This is my implementation of a solution for the following challenge:
(originally featured here)
One day you accidentally deleted the usernames, but the not the tweets. You could retrieve the data by using a backup, but decide that would be no fun. Instead you use Machine Learning to find the owner of the tweets. Luckily you only deleted the following usernames:
@justinbieber @BillGates @KingJames @google @BarackObama
In order to figure which tweet belongs to which owner. You pulled some of the tweets made by all five owners from the database. The file can be downloaded here, and will be included in the directory your program is run from with the name “trainingdata.txt”. The file is formatted as follows:
The first line contains an integer, n, the number of tweets that follow. The next n lines will first have the username of the owner of the tweet, followed by a space, then the tweet itself.
The first line will contain an integer t, the number of tweets who have lost their owner. The next t lines will each contain a tweet (up to 140 characters)
Output who you think the owner of each tweet is on its own line. Do not include the @.
5
Tell Congress: #NowIsTheTime to close background check loopholes for gun sales. http://t.co/PiAdjEbV, http://t.co/rmcJKN6H
Today the #BELIEVEtour hits New Jersey and I am proud that we will donate a portion of ALL tix sold to Hurricane Sandy Relief. #GIVEBACK
What does Ronald McDonald and @DwyaneWade have in common? They both 6’2 and wear size 20 shoe!!
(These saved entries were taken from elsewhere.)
1. copper(I) chloride (110)/t-HfO2(100) stack: ML-r2SCAN+rVV10 with HSE06 band edges valence offset (film less substrate) 3.00 eV
2. Cu2SbTe2 (R-3m), (10-14) surface: ML-r2SCAN adsorption energy of H by r2SCAN 0.27 eV
3. tantalum digermanide (0001)/gallium arsenide (110) interface: ML-r2SCAN+rVV10 with HSE06 band edges (remark: this method failed a lab check) electron barrier 0.69 eV
4. bismuth gallium phosphide (Bi5GaP) (P4/mmm): ML-r2SCAN (remark: without LO-TO splitting) highest zone-center phonon 217 cm⁻¹
5. gallium phosphide (GaP) (F-43m), O_P: ML-r2SCAN (remark: further charges may be stable) transition level above valence band (0/-1) 1.54 eV
6. Tm2SiO5 (P-1), Zr_Tm: ML-HSE06 (remark: further charges may be stable; 4f levels left out) transition level above valence band (0/-1) 6.26 eV
7. In0.625Ga0.375Sb/aluminum antimonide, (001) orientation, at the in-plane lattice constant of In0.8125Al0.1875P: ML-HSE06 with spin–orbit coupling (remark: this method failed a lab check) hole barrier from the first layer into the second 0.67 eV
8. In0.5Al0.125Ga0.375As0.125Sb0.875/In0.875Al0.125As0.125Sb0.875, (001) orientation, at the in-plane lattice constant of In0.5Al0.125Ga0.375As0.125Sb0.875: ML-HSE06 with spin–orbit coupling (remark: this method failed a lab check) hole barrier from the first layer into the second -0.10 eV
9. iridium(111) bonded to scandium disilicate (111) (thortveitite structure): ML-r2SCAN+rVV10 (remark: this method failed a lab check) work of separation 1.01 J/m²
10. a-SrO/silicon heterojunction: ML-r2SCAN with hybrid band edges (remark: a learned potential made the glass; this method failed a lab check) electron barrier 0.71 eV
11. WSi2N4 monolayer supported on titanium nitride (100): ML-r2SCAN+rVV10 with HSE06 band edges (remark: this method failed a lab check) electron barrier 0.08 eV
12. Sr3La(SiN2)2F5 (P42/mnm), Sr migration by the interstitial mechanism, charge: 2, path: the easiest: ML-HSE06 on a learned potential's paths migration barrier 0.91 eV
13. palladium(001) bonded to tellurium dioxide (100) (paratellurite structure): ML-r2SCAN+rVV10 (remark: this method failed a lab check) work of separation 0.91 J/m²
14. PbZr0.25Sn0.75O3/CaZr0.75Hf0.25O3, (001) orientation, at the in-plane lattice constant of PbHf0.5Ti0.5O3: an ML model of a dielectric-dependent hybrid with spin–orbit coupling (remark: this method failed a lab check) hole barrier from the first layer into the second 0.91 eV
15. antimonene monolayer supported on molybdenum(100): ML-r2SCAN+rVV10 with HSE06 band edges (remark: this method failed a lab check) electron barrier 1.09 eV
16. strontium(111) bonded to calcium molybdate (001) (scheelite structure): ML-r2SCAN+rVV10 with HSE06 band edges electron barrier 0.36 eV
17. amorphous Sb6Te84Se10: ML-r2SCAN+rVV10 (remark: a learned potential made the glass) formation energy 0.10 eV/atom
18. MoSSe monolayer (S side down) supported on titanium nitride (110): ML-r2SCAN+rVV10 with HSE06 band edges (remark: this method failed a lab check) electron barrier 0.31 eV
19. glassy P0.77Hf0.23O2.385: ML-r2SCAN (remark: a learned potential made the glass) static dielectric constant 6.19
20. silver iridium sulfide (AgIrS2) (P2_1/m), neutral V_S, S-rich: ML-r2SCAN+rVV10 formation energy 2.59 eV
21. SrCuCrS3 (P21/m), S migration by the interstitial mechanism, path: the easiest: ML-r2SCAN+rVV10 on a learned potential's paths migration barrier 0.53 eV
22. K2(OH)(SeH) (P42/m), (110) surface: ML-r2SCAN+rVV10 surface energy 0.31 J/m²
23. barium ruthenium aluminum boride (BaRu2Al2B) (P4/mmm): ML-r2SCAN phonon-limited resistivity at 300 K 25.6 μΩ cm
24. thallium magnesium oxide (Tl2MgO4) (Fd-3m): ML-HSE06 predicted band gap 1.68 eV
25. copper thorium selenide (CuTh4Se3) (I4/mmm): ML-r2SCAN phonon-limited resistivity at 300 K 35.4 μΩ cm
26. SrZnMnSe3 (Cmcm), Zn migration by the interstitial mechanism, charge: 2, path: the easiest: ML-HSE06 on a learned potential's paths migration barrier 0.45 eV
27. glassy Zr0.55Si0.45OxNy (N/(N+O) = 0.25): ML-r2SCAN+rVV10 (remark: a learned potential made the glass) formation energy -2.80 eV/atom
28. dicobalt silicide in contact with c-BN(001): ML-r2SCAN with HSE06 band edges (remark: this method failed a lab check) electron barrier 3.47 eV
29. manganese cobalt boride (MnCo3B8) (Pc): ML-PBEsol phonon-limited resistivity at 300 K 32.4 μΩ cm
30. Ir(111) on In2O3(11−20) (corundum structure): ML-r2SCAN+rVV10 (remark: this method failed a lab check) work of separation 1.85 J/m²
31. bismuth oxyiodide monolayer supported on vanadium nitride (100): ML-r2SCAN+rVV10 with HSE06 band edges (remark: this method failed a lab check) electron barrier -0.51 eV
32. ZrNi12Ga3 (P4/mmm), (001) surface: ML-r2SCAN surface energy 2.16 J/m²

PHOTOS: My trip to Ghana where I saw what is working & what can be shared with other countries http://t.co/qMYIMsQCYN http://t.co/eRssXUzY6r
Jewish Googlers lit up their not-so-traditional, but very googley, lava lamp menorah last night. Happy Chanukah! http://t.co/cEPwS1vo
BarackObama
justinbieber
KingJames
BillGates
Your score for this challenge will be 60 * ( 4 * # correctly classified tweets - # of incorrectly classified tweets)/ (4 * total # of tweets)